On these reasons alone, I would have absolutely support the declaration of a law, rule or social precept that a woman's right to choose is absolute and inviolable. However...

As the debate surrounding Article 26(4) showed, today, even issues that had been excluded from the ambit of constitutions, laws, regulations or by-laws, have now been hijacked by a societal desire to prescribe laws for everything. It's wording is a clue to the social, religious and political battles that were fought over "abortion",
Abortion is not permitted unless, in the opinion of a trained health professional, there is need for emergency treatment, or the life or health of the mother is in danger, or if permitted by any other written law. 
The erstwhile presumption that a woman's right to choose was absolute has now been shattered by a presumption that her right to choose is now wrapped up in the opinions of third parties who had absolutely nothing to do with the conception and for reasons that have nothing to do with the conception. What was once a generally accepted social convention is now part of a burgeoning invasion of social spaces with the butcher's cleaver of the Constitution and the wrecking ball of the law-maker in parliament.

The same is true about whether or not a man could refuse to meet his obligations as the father of a child. In perfect patriarchy, men choose whom to acknowledge, and therefore support, as their children. Men have been permitted for millennia to abandon their children at the drop of a hat with relatively minor consequences. Often, when men refuse to meet their obligations to their children, let alone their families, fewer and fewer of their fellow men are interested in holding these men to account. It is why when you hear the expression "single parent" it almost always means "single mother" or "unmarried mother". However...

Before we decided that we would create statutes to cover every possible social sin, great store was placed in the ability of a man to tend to his family, whether or not those who constituted his family did so by way of marriage. But the situation is vastly different, from a lawyer's perspective, than it was even a decade ago. It began with the Children Act, 2001, which established firmly the legal principle of the "best interests of the child" and it has now been cemented by Article 53 of the Constitution on the rights of the child, among which is the right of a child to
parental care and protection, which includes equal responsibility of the mother and father to provide for the child, whether they are married to each other or not.
The "best interests of the child" principle wouldn't have taken root unless it were socially endorsed as one of those "right things to do." Man can still, and many do, abandon their children without a care in the world.
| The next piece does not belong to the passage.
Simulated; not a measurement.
{"formula": "Rb4CePa3S12", "space_group": "Im-3m", "property": "relaxed structure and formation energy", "method": {"name": "r²SCAN+rVV10", "program": "dft", "known_error": "On compounds of Pa to Cm in our tests, with or without rVV10, it missed over 50 measured formation enthalpies by 0.07 to 0.08 eV per atom and 147 volumes by 2.2% on average. Its competing phases and elements may have used any of our builds. Put on one zero, their energies agreed within 0.13 meV per atom in nine of ten, but about one magnetic run in fifty ended in another state."}, "notes": ["A learned potential took the relaxation's first steps, and DFT finished it. No distortion of lower symmetry was looked for, except any that an order of spins or orbitals brings, so the crystal may be unstable against one.", "The values with spin–orbit coupling rest on a further run, with no atom moved. All the others leave it out. With Pa to Cm we haven't tested the coupling's effect on the formation energy against measurement, and it can differ much between functionals and between programs.", "The hull is built from a list of measured and predicted phases of these elements, in the same method. Most of those were relaxed by a learned potential and then loosely by DFT, which in a few left the potential's cell as it was.", "In our tests the cohesive energies of Th to Cm missed by up to 1 eV per atom.", "The states at the Fermi level are averaged over about 0.1 eV.", "A label such as S1 counts that element's sites, in the structure's order.", "The formation energy is relative to bcc Rb, fcc Ce, tetragonal Pa and orthorhombic S₈.", "Our list of phases has no other structure of this formula, so none was compared.", "Few compounds of Pa have been made, so a missing competing phase is likelier than usual.", "r²SCAN leaves the 4f electron of trivalent Ce at the Fermi level, which can make an insulator a metal. A partly filled 4f shell has several states in r²SCAN, and a calculation can end in one that is up to 0.1 eV per atom above the lowest.", "Protactinium has no stable isotope, so this crystal is radioactive."], "values": {"formation_energy_eV_per_atom": -1.74, "energy_above_hull_meV_per_atom": 56, "cohesive_energy_eV_per_atom": 5.0, "band_gap_eV": 0.0, "states_at_fermi_level_per_eV_per_atom": 0.34, "unenhanced_sommerfeld_coefficient_mJ_per_K2_per_mol_of_atoms": 0.81, "density_g_per_cm3": 4.44, "volume_Å3_per_atom": 29.14, "magnetic_order": "none", "formation_energy_with_spin_orbit_eV_per_atom": -1.749, "band_gap_with_spin_orbit_eV": 0.0, "states_at_fermi_level_with_spin_orbit_per_eV_per_atom": 0.34, "dimensions_of_bonding": 3, "is_polar": false, "nearest_neighbours_Å": {"Pa–S": 2.58, "Ce–S": 2.68, "Rb–S": 3.72}, "neighbours": {"Rb": "12 S at 3.72 Å [RbS₁₂ cuboctahedron]", "Ce": "6 S at 2.68 Å [CeS₆ octahedron]", "Pa": "6 S (2 at 2.58 and 4 at 2.63 Å) [PaS₆ octahedron]", "S1": "2 Pa at 2.63 Å (180° apart) and 4 Rb at 3.72 Å", "S2": "1 Pa at 2.58 Å, 1 Ce at 2.68 Å and 4 Rb at 3.72 Å"}, "lowest_mixture_of_other_formulas": [{"formula": "RbPaS3", "space_group": "Pm-3m", "share_of_atoms": 0.7, "formation_energy_eV_per_atom": -1.804, "structure_is_from": "OQMD"}, {"formula": "RbCe2S6", "space_group": "Immm", "share_of_atoms": 0.18, "formation_energy_eV_per_atom": -1.725, "structure_is_by_analogy": true}, {"formula": "Rb3PaS4", "space_group": "P2/c", "share_of_atoms": 0.08, "formation_energy_eV_per_atom": -1.719, "structure_is_by_analogy": true}, {"formula": "RbCeS2", "space_group": "R-3m", "share_of_atoms": 0.04, "formation_energy_eV_per_atom": -2.128, "structure_is_from": "the Materials Project"}], "energy_above_that_mixture_meV_per_atom": 56}, "structure": {"cell": {"a": 10.524}, "sites": [["Rb", "8c", 0.25, 0.25, 0.25], ["Ce", "2a", 0, 0, 0], ["Pa", "6b", 0, 0.5, 0.5], ["S", "12d", 0.25, 0, 0.5], ["S", "12e", 0.2547, 0, 0]], "relaxed_in": "r²SCAN+rVV10", "before_relaxation": {"source": "a calculated one from the Alexandria database", "space_group": "Im-3m", "cell": {"a": 10.606}, "sites": [["Rb", "8c", 0.25, 0.25, 0.25], ["Ce", "2a", 0, 0, 0], ["Pa", "6b", 0, 0.5, 0.5], ["S", "12d", 0.25, 0, 0.5], ["S", "12e", 0.2552, 0, 0]]}}, "notes_on_the_results": {"notes": ["Through its 6 S, Ce shares corners with 6 Pa. Through its 6 S, Pa shares corners with 2 Ce and 4 Pa (Pa–S–Pa 180°). That count leaves out Rb.", "No lower state came from starting with parallel or opposed spins.", "Its Fermi level lies about 0.2 eV below a gap of about 0.9 eV, with 1 hole between them for every 20 atoms."]}, "run_times": {"relaxation_and_ground_state": ["The learned potential PET-MAD, first guess at the structure, which DFT may not use (20 atoms): 12 s on 4 vCPUs (AMD EPYC).", "r²SCAN+rVV10 single point, 2 runs (20 atoms): 17 s (4×4×4 k-mesh, light settings) and 83 s (3×3×3 k-mesh, spin-polarised) on 4 vCPUs (Intel Xeon).", "r²SCAN+rVV10 single point, 4 runs: from 16 s (20 atoms, 4×4×4 k-mesh, spin-polarised, light settings) to 33 s (40 atoms, 32 k-points, spin-polarised, light settings) on 16 vCPUs (Intel Xeon), summing to 1.7 min.", "r²SCAN+rVV10 relaxation (20 atoms, 4×4×4 k-mesh, 4 steps): 8 s on 16 vCPUs (Intel Xeon).", "r²SCAN+rVV10 single point (20 atoms, 4×4×4 k-mesh, spin-polarised, light settings): 18 s on 16 vCPUs (Intel Xeon).", "r²SCAN+rVV10 single point with band energies (20 atoms, 5×5×5 k-mesh, bands at 29 k-points): 19 s on 16 vCPUs (Intel Xeon).", "r²SCAN+rVV10 single point with density of states (20 atoms, 32 k-points, 256-point k-mesh for the density of states): 9 s on 16 vCPUs (Intel Xeon).", "r²SCAN+rVV10+SOC single point with density of states (20 atoms, 32 k-points, 256-point k-mesh for the density of states): 27 s on 16 vCPUs (Intel Xeon).", "Together these used 56 vCPU-minutes."]}}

However, social mores have also evolved, in some case they have evolved shockingly swiftly, and a man can no longer expect to hold his head high for being, in the patois of the day, a deadbeat dad. What was a social precept is now the foundation of the law on the rights of the child. A social rule is now a constitutional one.

What I hope to convey to you is that it isn't possible to pigeonhole social commentary as being completely divorced from cultural or statutory implications any more. It is not how knowledge evolves any more and it is certainly not how we organise ourselves these days. A public statement can expect reactions from different and differing planes. The bargain we have made for ourselves in the past decade alone as a people, a community and a society is one that insists on the statutorisation of almost every aspect of our life. If we carry on in this vein, someone will suggest a law on how to take a shit - and we will go along with it.